Hello fellow travelers!
Monday, we journeyed to Northern Wales where we had what seemed like a “castle marathon.” As you can probably guess, it was all about castles. Wales is one of the primary areas to find castles thanks, in part, to King Edward I of England who in the 13th century decided to build castles all over Wales. Monday, we visited four castles. I will be discussing only two of them here while my colleague, Tyler, will discuss the other two. So if you would like information on the other two castles visited, check out Tyler’s post.
One of the castles that we explored was Dolwyddelan Castle. Located in County Conwy in Northern Wales, this castle is situated on a motte overlooking the surrounding countryside. Because of its location inland, attacks on the castle were limited, allowing for more to have survived. It was built in the early part of the 13th century by Llywelyn the Great who was, at the time, the Prince of Gwynedd. When first built, it only contained a tower, but by the mid-13th century, King Edward I added another structure with an enclosure around the site, providing defenses for the castle. Unique to this type of castle was its construction by the Welsh instead of the English, and also, the windows within the castle are noticeably larger than their English counterparts. This is due to the defense strategies the Welsh used that required more space. As mentioned before, it was not attacked as often as other castles did due to it being so far inland. Nonetheless, the English did overtake it during the Civil War in the 17th century, but it fell out of use until the 1930s when it was placed in the hands of the Ministry of Works. It is currently under the protection of Cadw, the Welsh society in charge of historical environments.

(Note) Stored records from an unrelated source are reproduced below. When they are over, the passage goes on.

Relaxed point defects in AgAlZn6Te2S6 (Pmn21)

Each is one defect in a periodic cell, named by the atoms that it adds and removes. Nearby atoms may have rearranged, and its site needn't be the most stable one. Unless it was free, the lattice is the bulk crystal's, which may come from another functional.

Zn in place of one Ag atom (Ag3Al4S24Te8Zn25, charge +1), loosely relaxed in r2SCAN:
64
Lattice="-7.9368 0 6.4617 -7.9368 0 -6.4617 0 -13.7896 0" pbc="T T T"
S -9.785 -11.416 -3.881
S -6.086 -11.416 -3.878
Te -7.936 -7.962 -3.886
S -9.919 -4.605 -3.868
S -5.952 -4.605 -3.87
Te -7.934 -1.095 -3.831
Al -7.936 -12.392 -3.037
Zn -10.02 -9.243 -2.988
Zn -5.852 -9.242 -2.987
Zn -7.935 -5.53 -2.984
Zn -10.028 -2.431 -3.045
Zn -5.837 -2.431 -3.045
S -7.933 -12.575 -0.72
Te -11.884 -5.81 -0.653
Te -3.983 -5.809 -0.653
S -13.708 -2.389 -0.695
S -2.158 -2.387 -0.69
S -13.887 -9.184 -0.634
S -9.903 -9.203 -0.642
S -5.967 -9.202 -0.641
S -1.984 -9.185 -0.635
S -7.933 -5.644 -0.637
S -9.913 -2.307 -0.637
S -5.955 -2.308 -0.64
Te -11.9 -12.689 -0.543
Te -3.977 -12.688 -0.542
Zn -7.935 -7.975 -0.041
Zn -7.932 -1.076 -0.009
Zn -14.048 -11.359 0.224
Zn -9.757 -11.371 0.215
Zn -6.113 -11.369 0.218
Zn -1.824 -11.362 0.221
Zn -9.796 -4.55 0.247
Zn -13.985 -4.55 0.244
Zn -6.07 -4.55 0.25
Zn -1.883 -4.548 0.248
Al -11.876 -1.405 0.203
Al -3.992 -1.405 0.204
Zn -11.894 -8.264 0.251
Zn -3.976 -8.264 0.252
S -11.916 -1.402 2.471
S -3.948 -1.401 2.47
S -9.801 -11.4 2.56
S -6.069 -11.398 2.563
S -11.908 -8.143 2.598
S -3.964 -8.143 2.598
Te -7.937 -7.958 2.581
S -9.918 -4.61 2.582
S -5.953 -4.613 2.585
Te -7.935 -1.088 2.606
Ag -11.906 -12.744 3.184
Ag -3.959 -12.743 3.183
Zn -11.906 -5.818 3.18
Zn -3.963 -5.818 3.181
Al -7.934 -12.318 3.419
Zn -10.095 -2.451 3.426
Zn -5.767 -2.452 3.422
Zn -10.028 -9.233 3.483
Zn -5.845 -9.23 3.483
Zn -7.937 -5.523 3.489
S -7.934 -12.411 5.683
S -7.936 -5.633 5.832
Ag -7.929 -1.088 6.336
Zn -7.936 -7.971 6.416

Zn in place of one Al atom (Ag4Al3S24Te8Zn25, charge -1), loosely relaxed in r2SCAN:
64
Lattice="-7.9368 0 6.4617 -7.9368 0 -6.4617 0 -13.7896 0" pbc="T T T"
S -9.859 -11.372 -3.927
S -6.018 -11.372 -3.928
Te -7.94 -7.963 -3.886
S -9.928 -4.631 -3.882
S -5.948 -4.632 -3.882
Te -7.941 -1.099 -3.77
Zn -5.849 -2.436 -3.052
Zn -7.938 -12.312 -3.027
Zn -10.04 -9.263 -3.027
Zn -5.839 -9.264 -3.027
Zn -7.938 -5.536 -2.992
Zn -10.026 -2.437 -3.046
S -7.941 -12.396 -0.699
S -13.891 -9.166 -0.654
S -9.929 -9.176 -0.664
S -5.947 -9.182 -0.665
S -1.988 -9.169 -0.652
Te -11.909 -5.833 -0.659
Te -3.968 -5.833 -0.659
S -13.763 -2.394 -0.666
S -10.047 -2.401 -0.672
S -5.828 -2.402 -0.677
S -2.113 -2.394 -0.662
S -7.938 -5.647 -0.64
Te -11.907 -12.713 -0.548
Te -3.973 -12.71 -0.549
Zn -7.935 -7.988 -0.073
Ag -7.933 -1.041 -0.047
Zn -14.038 -11.351 0.232
Zn -9.753 -11.367 0.215
Zn -6.127 -11.37 0.217
Zn -1.841 -11.354 0.235
Zn -11.901 -8.266 0.247
Zn -3.977 -8.267 0.244
Zn -13.991 -4.547 0.243
Zn -9.822 -4.548 0.237
Zn -6.053 -4.547 0.238
Zn -1.884 -4.548 0.243
Al -11.9 -1.439 0.197
Al -3.977 -1.437 0.196
S -11.911 -1.422 2.466
S -3.961 -1.422 2.465
S -9.803 -11.401 2.578
S -6.076 -11.402 2.579
S -11.893 -8.124 2.589
S -3.986 -8.123 2.587
Te -7.939 -7.957 2.566
S -9.918 -4.609 2.584
S -5.959 -4.611 2.585
Te -7.94 -1.095 2.704
Ag -11.927 -12.754 3.173
Ag -3.946 -12.754 3.175
Zn -11.901 -5.813 3.176
Zn -3.973 -5.813 3.176
Al -7.939 -12.343 3.441
Zn -5.794 -2.431 3.447
Zn -10.027 -9.246 3.473
Zn -5.852 -9.245 3.471
Zn -7.938 -5.527 3.482
Zn -10.079 -2.43 3.451
S -7.939 -12.383 5.705
S -7.937 -5.645 5.827
Zn -7.939 -7.978 6.422
Ag -7.935 -1.047 6.447

Al in place of one S atom (Ag4Al5S23Te8Zn24, charge +1), loosely relaxed in r2SCAN:
64
Lattice="-7.9368 0 6.4617 -7.9368 0 -6.4617 0 -13.7896 0" pbc="T T T"
Ag -7.931 -1.127 -6.317
S -9.91 -11.315 -4.072
S -5.965 -11.318 -4.065
Te -7.938 -7.888 -3.993
S -9.935 -4.553 -3.919
S -5.939 -4.553 -3.917
Te -7.941 -0.872 -3.528
Ag -11.782 -12.789 -3.203
Ag -4.082 -12.792 -3.215
Al -7.94 -12.002 -3.177
Zn -10.033 -9.176 -3.145
Zn -5.841 -9.175 -3.148
Zn -7.937 -5.452 -3.066
Zn -10.045 -2.387 -3.011
Zn -5.828 -2.385 -3.012
Al -7.935 -10.715 -1.004
S -9.747 -9.203 -0.781
S -6.126 -9.206 -0.783
S -13.858 -9.162 -0.741
S -2.016 -9.163 -0.74
Te -11.87 -5.841 -0.694
Te -4.004 -5.842 -0.694
S -7.935 -5.531 -0.717
S -13.763 -2.368 -0.669
S -2.107 -2.368 -0.662
S -9.998 -2.362 -0.64
S -5.872 -2.363 -0.643
Te -11.618 -12.691 -0.48
Te -4.263 -12.691 -0.493
Zn -7.935 -7.763 -0.135
Ag -7.933 -0.83 -0.026
Zn -13.898 -11.332 0.103
Zn -1.98 -11.339 0.096
Zn -11.886 -8.278 0.178
Zn -3.989 -8.28 0.178
Zn -13.977 -4.558 0.199
Zn -1.895 -4.561 0.197
Zn -9.823 -4.526 0.224
Zn -6.047 -4.525 0.224
Al -11.887 -1.429 0.192
Al -3.985 -1.425 0.19
Zn -9.246 -12.279 0.7
Zn -6.628 -12.294 0.706
S -11.871 -8.106 2.505
S -4.002 -8.104 2.504
Te -7.937 -7.959 2.48
S -11.91 -1.404 2.467
S -3.957 -1.398 2.466
S -9.919 -4.596 2.564
S -5.953 -4.596 2.565
Te -7.939 -1.045 2.731
S -9.814 -11.495 2.82
S -6.055 -11.492 2.82
Zn -11.906 -5.791 3.155
Zn -3.966 -5.79 3.155
Zn -10.015 -9.216 3.387
Zn -5.857 -9.213 3.385
Zn -7.936 -5.534 3.434
Zn -10.097 -2.441 3.449
Zn -5.772 -2.439 3.442
Al -7.933 -12.354 3.707
S -7.935 -5.633 5.769
S -7.935 -12.432 5.922
Zn -7.937 -7.97 6.33

Al in place of one S atom (Ag4Al5S23Te8Zn24, charge +3), relaxed in r2SCAN:
64
Lattice="-7.9368 0 6.4617 -7.9368 0 -6.4617 0 -13.7896 0" pbc="T T T"
Al -5.409 -13.043 -4.192
S -9.657 -11.448 -3.865
Te -7.915 -8.008 -3.92
S -9.993 -4.66 -3.883
S -6.002 -4.645 -3.887
Te -8.108 -1.234 -3.736
Ag -11.815 -12.689 -3.231
Al -7.848 -12.532 -3.034
Zn -9.987 -9.256 -2.995
Zn -7.999 -5.541 -2.998
Zn -10.287 -2.561 -2.997
Zn -6.004 -2.575 -2.906
Zn -5.751 -8.676 -2.775
S -7.89 -12.371 -0.777
S -9.921 -9.13 -0.666
S -13.877 -9.02 -0.695
Te -11.96 -5.77 -0.662
Te -4.029 -5.781 -0.667
S -7.997 -5.61 -0.657
S -13.904 -2.392 -0.716
S -10.108 -2.356 -0.668
S -1.986 -9.154 -0.6
S -5.958 -9.109 -0.564
S -5.9 -2.372 -0.608
S -2.163 -2.341 -0.596
Te -3.956 -12.691 -0.541
Zn -14.06 -11.215 -0.547
Te -11.945 -12.657 -0.247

Another castle that we visited on Monday was Rhuddlan Castle also located in North Wales. Built in 1277-1282 by James of St. George, the castle stands out among the Welsh countryside. It is situated on a motte and was designed in a concentric style which includes having an inner and outer curtain wall. Not surprisingly enough, Edward I ordered to have it built during the Welsh Wars. Because of its inland location, a waterway was built alongside the outer curtain wall to allow food and supplies to be brought in from the sea not too far from the castle. In 1282, Edward I’s eighth daughter Elizabeth was born in the castle. Other than a few attacks in the late 13th and 14th centuries, the castle remained intact until the 16th century when the upkeep fell apart and its importance fell out of practice. During the Civil War, the castle was overtaken by Royalist troops and later was demolished in order to prevent further military use. The remnants of this act can be seen today. The outer curtain wall is almost entirely dismantled. Holes in the inner curtain wall show evidence of cannon fire. Windows and doorways are destroyed, also providing evidence of demolition. While the full castle doesn’t remain, the history and significance in the area make up for the lack of physical evidence. The Cadw are also in charge of the castle, providing care and protection to the structure.
Both of the castles explored here provide great examples of how Edward I created many castles during his reign. They also show contrast between an English and a Welsh castle. The histories of the castles provide evidence for use and are part of the Welsh history that remain to be seen.